While Mexico accounts for the majority of both population and GDP, the Pacific Alliance is a deceptively large group. According to statistics compiled by the Inter-American Development Bank (IADB), the alliance, with a population of 200 million, represents 35% of Latin American GDP and 50% of regional trade. The bank calls the Pacific Alliance the “eighth largest economy in the world and the seventh largest world exporter.”

The group has the potential to grow much larger.

Panama and Costa Rica have applied to join the alliance, although no date has been set for either. There are pockets of opposition in both countries, including farmers in Costa Rica who recently voiced disapproval of the proposed pact. This is understandable, given concern about competition from larger countries.

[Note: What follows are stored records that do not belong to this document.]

Estimates, from a fitted model

For each compound: ML-estimated Young's modulus [GPa]; ML-estimated thermal conductivity κ [W m⁻¹ K⁻¹]
BaCu3Sb2Ru2 is 101 10.8
intermetallic TmAl2Rh2 (P4/mbm) is 128 32.6
CaLaFe3O7 (calcium lanthanum iron oxide) is 173 3.53
Zr0.24Ta0.0935Ti0.65Nb0.0165C is 439 25.2
intermetallic Hf0.33Ti0.67 is 116 17.8
I41/amd DyVS4 is 60 2.90
intermetallic Fe0.23Ni0.77 is 224 126
MnSrSiO5 is 160 3.36
Ba0.92Si9.87As2.13Ni4 is 160 19.1
PtP1.88V0.12O6 is 64 6.6
FeF (iron fluoride) is 87 7.3
Co2VHO5 is 98 2.96
Co0.73Fe0.27Ge is 201 3.06
intermetallic Ni0.86Zn0.14 is 203 78
I4/mmm SrSi2Ru2 is 153 24.1
intermetallic DyFe0.15Ni0.85Sn is 122 5.6
intermetallic ZrAl2Co is 210 22.2
TiCoP (titanium cobalt phosphide) is 313 11.1
CaGa1.9Ge0.1 is 87 13.5
CrCa3Cl3H is 57 2.07
CaP6H6N4 is 40.3 2.55
Ag3Ge (silver germanide) is 82 47.6
Gd2Sb2Mo4Pd5 is 130 9.9
intermetallic Er0.75Tb0.25 (P63/mmc) is 66 8.4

“For small countries, it’s not as easy to see the economic benefits” of free-trade alliances, said Fuentes.

Mercosur: Frozen in Time

Meanwhile, the future of Mercosur is in serious doubt, and not just because of infighting with Venezuela. In July, Mauricio Macri, Argentina’s new centrist president, called for a trade agreement between the two blocs. “We have to boost the Mercosur bloc and take it to the 21st Century and to do that we have to integrate with the Pacific Alliance,” he told business leaders at a Pacific Alliance summit in Chile. He criticized Mercosur for being “frozen for a long time.”

It’s more likely that Mercosur could wither on the vine or simply fall apart.

Uruguay is testing the alliance. Uruguay said it will sign a free-trade agreement with Chile in October, challenging Mercosur’s alliance-only approach to new agreements. More critically, Uruguay is considering an invitation by Peru and Chile to join the Pacific Alliance, something that could happen as early as 2017. While Uruguay is a small country, with a population of only 3.4 million, its government and economy are far more open than other Mercosur members. What’s more, it is attempting to decouple its economy from traditional dependence on neighbors Brazil and Argentina.

The question now is whether other countries allow Uruguay to retain some status within Mercosur or boots it out, a move that could well hasten the alliance’s demise.